The density and breaking stress of a wire are $$6 \times 10^4 \text{ kg/m}^3$$ and $$1.2 \times 10^8 \text{ N/m}^2$$ respectively. The wire is suspended from a rigid support on a planet where acceleration due to gravity is $$\frac{1}{3}^{rd}$$ of the value on the surface of earth. The maximum length of the wire with breaking is ______ m (take, $$g = 10 \text{ m/s}^2$$).

The density is $$\rho = 6 \times 10^4$$ kg/m$$^3$$, the breaking stress is $$\sigma = 1.2 \times 10^8$$ N/m$$^2$$, and the effective acceleration is $$g' = g/3 = 10/3$$ m/s$$^2$$. The wire will break under its own weight when the stress at its top equals the breaking stress.
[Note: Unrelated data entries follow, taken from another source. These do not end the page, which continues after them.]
DFT results

| Compound | System | Theory | Remark | log10(rate/s⁻¹) per free site from the gas at 1 Torr, 100 °C | log10(rate/s⁻¹) per free site from the gas at 1 Torr, 200 °C | log10(rate/s⁻¹) per free site from the gas at 1 Torr, 300 °C | log10(rate/s⁻¹) per free site from the gas at 1 Torr, 400 °C | log10 k_ads→TS (k in s⁻¹) at 100 °C | log10 k_ads→TS (k in s⁻¹) at 200 °C |
|---|---|---|---|---|---|---|---|---|---|
| β-Si3N4(0001) with 6.0 NH2 and 6.0 NH per nm² | reaction N-AlMeCl* + NH3 → N-AlCl(NH2)* + CH4 (co-reactant's ligand exchange; following N-H* + AlMe2Cl → N-AlMeCl* + CH4; the grafted Al is bonded to one N and two NH2 of the surface), 1.50 nm² cell | transition-state theory on HSE06-D3(BJ)//r²SCAN+rVV10 | r2SCAN+rVV10 missed its lab check on barriers | -10.9 | -7.8 | -5.8 | -4.4 | -6.0 | -2.0 |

Calculated properties

| compound | space group | case | functional | result |
|---|---|---|---|---|
| AlBN₂ | No. 115 | (001) biaxial strain, ε = +3% | PBEsol | lattice parameter along the a axis 2.880 angstrom; lattice parameter c 4.041 angstrom; crystallographic density Dx 3.261 g/cc; average nearest-neighbor distance ⟨dNN⟩ 1.718 angstrom; minimum first-shell distance around B 1.672 angstrom; maximum first-shell bond length around boron 1.672 angstrom |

$$ \sigma = \frac{F}{A} = \frac{\rho A L g'}{A} = \rho L g' $$

At the breaking point, the length L is given by

$$ L = \frac{\sigma}{\rho g'} = \frac{1.2 \times 10^8}{6 \times 10^4 \times \frac{10}{3}} $$

$$ = \frac{1.2 \times 10^8}{2 \times 10^5} = 600 \text{ m} $$

Therefore, the maximum length of the wire is 600 m.